Example critique unrelated to extbuild but complicating the review, you added a Raw() accessor to stepcode.. why? the union 'ptr' field looks like it is/was already public, Raw() is public. If I were reviewing that commit by itself, I'd reject it as unnecessary/unfounded complexity.
So here was the thinking, fwiw: the extbuild stepcode controlling logic and stepcode build logic were causing problems in testing - faced with needing to change them, it made more sense (to me) to see if I could invest the time in getting the upstream stepcode to behave as we needed rather than (further) changing our own copy.
In the course of testing with the upstream stepcode, I identified a few cases (like the Raw case) where upstream had made previously public class members protected. Most of the upstream stepcode compatibility changes to the converter code could easily be added back into trunk and help keep the extbuild branch closer to trunk, if we just made the minor adjustments to our bundled stepcode to supply the accessor methods the upstream code has migrated to. I didn't make ptr protected in our bundled stepcode, because that might have had other implications for changing things in stepcode itself. Since the point is to get off of our fork eventually, I only wanted to make the minimal changes necessary for the purpose.
Having identified the necessary changes for the upstream stepcode, I can probably make similar changes to our bundled stepcode and avoid upgrading the stepcode dependency in the extbuild branch.
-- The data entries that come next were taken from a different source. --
DFT results

Ti$_4$Nb$_3$Mo$_4$ (space group #12) by DFT (r2SCAN) => reflectance (450 nm) 55 %, reflectance (550 nm) 57 %, reflectance (633 nm) 61 %, reflectance (650 nm) 62 %
V$_5$Ge (space group #65) by DFT (r2SCAN) => states at the Fermi level per eV per atom of its element (V 3d) 0.91, states at the Fermi level per eV per atom of its element (Ge 4s) 0.026, states at the Fermi level per eV per atom of its element (Ge 4p) 0.12
C$_6$H$_5$BrN$_2$O (space group #14) by hybrid DFT (HSE06) => theoretical least direct gap 4.33 eV, theoretical band gap with spin-orbit coupling 4.32 eV
C$_{12}$H$_{12}$O$_6$P$_2$ (space group #14) by r2SCAN+rVV10 => field gradient Vzz (P) -3.18 ×10²¹ V/m², field gradient's asymmetry (P) 0.79
Zn$_4$Ta$_2$O$_9$ (space group #60) by r2SCAN with spin–orbit coupling => valence spin splitting 0.00 meV, valence spin splitting coefficient α 0.00 eV Å, conduction spin splitting 0.00 meV, conduction spin splitting coefficient α 0.00 eV Å
Ag2NiCl4 (space group Cmmm) by r2SCAN+U => energy above hull 22 meV/atom, density 4.29 g/cm³
Ag$_3$NbI$_2$F$_6$ (space group #12) by DFT (r2SCAN) => mean Bader charge (Ag) 0.50 e, mean Bader charge (Nb) 3.15 e, mean Bader charge (I) -0.24 e, mean Bader charge (F) -0.69 e
LiOH·H$_2$O (space group #12) by r2SCAN+rVV10 shifted to the HSE06 gap => refractive index at long wavelengths 1.49, electronic permittivity 2.21, refractive index at 589 nm 1.50, birefringence at long wavelengths 0.059, birefringence at 589 nm 0.062, Abbe number 77 [expt.: refractive index 1.46 (monoclinic, at 589 nm, least principal value, 298 K)]
SrCoN (space group Pnma) by DFT (r2SCAN) => site moments (Co) 1.53 μB, site moments (N) 0.20 μB
C$_7$H$_4$N$_2$F$_2$ (space group #2) by r2SCAN+rVV10 shifted to the HSE06 gap => refractive index at 589 nm (at 31° from a) 1.46, refractive index at 589 nm (at 24° from b) 1.77, refractive index at 589 nm (at 27° from c) 1.96
CuGaAl$_2$ (space group #63) by DFT (r2SCAN) => resistivity times mean free path along worst axis 10.6 ×10⁻¹⁶ Ω m²
NbFe8Al3 (space group P3m1) by DFT (r2SCAN) => field gradient Vzz (Nb) -1.10 ×10²¹ V/m², field gradient's asymmetry (Nb) 0.00, quadrupole coupling size (Nb) 8.54 MHz, highest NQR line (Nb) 1.42 MHz
Pd4SnSb (space group C2/m), 119Sn Mössbauer spectrum by DFT (r2SCAN) => isomer shift against CaSnO3 or SnO2 (Sn) 1.86 mm/s, quadrupole splitting (Sn) -1.86 mm/s, field gradient Vzz (Sn) 21.0 ×10²¹ V/m², field gradient's asymmetry (Sn) 0.64
Ba8PdAg2Au (space group P2/m) by DFT (r2SCAN) => field gradient Vzz (Pd) 1.10 ×10²¹ V/m², field gradient's asymmetry (Pd) 0.95, quadrupole coupling size (Pd) 17.5 MHz, highest NQR line (Pd) 4.66 MHz, field gradient Vzz (Ag) -1.66 ×10²¹ V/m², field gradient's asymmetry (Ag) 0.98
Mg$_2$PtO$_4$ (space group #74) by DFT (r2SCAN) => electrons per atom (filled shells, Pt 5d) 7.6, band centre from the valence band top (filled shells, Pt 5d) -4.00 eV, electrons per atom (filled shells, O 2p) 5.2, band centre from the valence band top (filled shells, O 2p) -3.66 eV
V$_2$Au$_3$ (space group #129) by DFT (r2SCAN) => permittivity at 633 nm (ε1) 8.3, permittivity at 633 nm (ε2) 20
alpha-LiAlH$_4$ by DFT (r2SCAN) => electrons per atom (filled shells, Al 3p) 1.7, band centre from the valence band top (filled shells, Al 3p) -1.67 eV, electrons per atom (filled shells, H 1s) 1.3, band centre from the valence band top (filled shells, H 1s) -1.97 eV
Tl$_2$PbCuF$_6$ (space group #2) by r2SCAN+U => nearest neighbours (Cu–F) 1.92 Å, nearest neighbours (Pb–F) 2.43 Å, nearest neighbours (Tl–F) 2.67 Å
Pt$_2$BiTe (space group #164) by r2SCAN+rVV10 => mean Bader charge (Pt) -0.53 e, mean Bader charge (Bi) 0.81 e, mean Bader charge (Te) 0.25 e
VMo$_2$ (space group #12) by DFT (r2SCAN) => reflectance (450 nm) 57 %, reflectance (550 nm) 59 %, reflectance (633 nm) 59 %, reflectance (650 nm) 60 %
hexagonal La$_2$O$_2$S (space group #164) by DFT (r2SCAN) => bulk over shear modulus 1.98, longitudinal sound speed 5.53 km/s, transverse sound speed 3.04 km/s, mean sound speed 3.38 km/s, Debye temperature 372 K, minimum lattice thermal conductivity 0.88 W/(m K)
Ti$_4$VN (space group #36) by DFT (r2SCAN) => nearest neighbours (Ti–N) 2.00 Å, nearest neighbours (Ti–V) 2.64 Å
ZrSi$_2$O$_6$ (space group #15) by DFT (r2SCAN) => electrons per atom (filled shells, Zr 4d) 1.7, band centre from the valence band top (filled shells, Zr 4d) -3.15 eV, electrons per atom (filled shells, Si 3p) 0.9, band centre from the valence band top (filled shells, Si 3p) -4.14 eV, electrons per atom (filled shells, O 2p) 5.1, band centre from the valence band top (filled shells, O 2p) -2.35 eV
Hf2CoIrSb2 (space group Pm) by r2SCAN with spin–orbit coupling => valence spin splitting 0.00 meV, valence spin splitting coefficient α 0.07 eV Å, conduction spin splitting 12 meV, conduction spin splitting coefficient α 0.14 eV Å
W$_3$MoTe$_4$Se$_4$ (space group #156) by r2SCAN+rVV10 => distance to the next valence band 0.15 eV
K$_3$Hg$_2$Cl$_2$F$_5$ (space group #139) by r2SCAN shifted to the HSE06 gap => refractive index at 589 nm (across c) 1.64, refractive index at 589 nm (along c) 1.72
BaTaO$_2$N (space group #123) by DFT (r2SCAN) => distance to the next valence band 0.20 eV
CsSnH (space group P21/m) by r2SCAN+rVV10 => electron mass (along b) 0.085 m_e, electron mass (at 8° from [101]) 0.74 m_e, electron mass (at 10° from [10−1]) 2.4 m_e
Sc$_8$IrSn$_2$ (space group #12) by DFT (r2SCAN) => resistivity times mean free path along worst axis 56.3 ×10⁻¹⁶ Ω m²
V$_4$As$_2$N (space group #55) by DFT (r2SCAN) => plasma frequency 2.66 eV, rms Fermi velocity 2.34 ×10⁵ m/s, resistivity times mean free path 17.7 ×10⁻¹⁶ Ω m², lowest plasma frequency 2.45 eV, highest plasma frequency 2.95 eV, resistivity times mean free path along best axis 15.6 ×10⁻¹⁶ Ω m²
BaLaBS$_4$ (space group #11) by DFT (r2SCAN) => elastic constant (C46) -3.8 GPa
Nd$_2$SiO$_4$Se (space group #57) by DFT (r2SCAN) => shear modulus 59.0 GPa, Young's modulus 150 GPa, Poisson ratio 0.27, density 6.18 g/cm³, hydrostatic bulk modulus 111 GPa, universal anisotropy index 0.10 [expt.: density 6.246 g/cm³ (orthorhombic, 111 K, X-ray density)]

That raises a question, as to whether stepcode should be synced with upstream first or the build system rework should go in before doing so. If the former I'd need to do the update to src/other/stepcode in trunk and test the converter, if the latter I can try to put the non-upstream back in extbuild and make the changes needed to support the extbuild style of building.
@Sean Just for future reference, how should I have made 77837's commit message clearer? (That's the one that added the Raw() accessor to trunk's stepcode)
I think merging with upstream is great, and totally worthwhile. The example was just that -- an example. It's discussion-provoking all on it's own with rippling changes, potential issues and considerations... that don't really belong on that branch.
maybe it would be better to undo the move of ptr from private to protected -- begs the question what that motivation was, or what alternative was being provided
adding an accessor violates the scope encapsulation of making something protected, so even on the upstream, I can't imagine that being a solution more desirable than just move the ptr back to public.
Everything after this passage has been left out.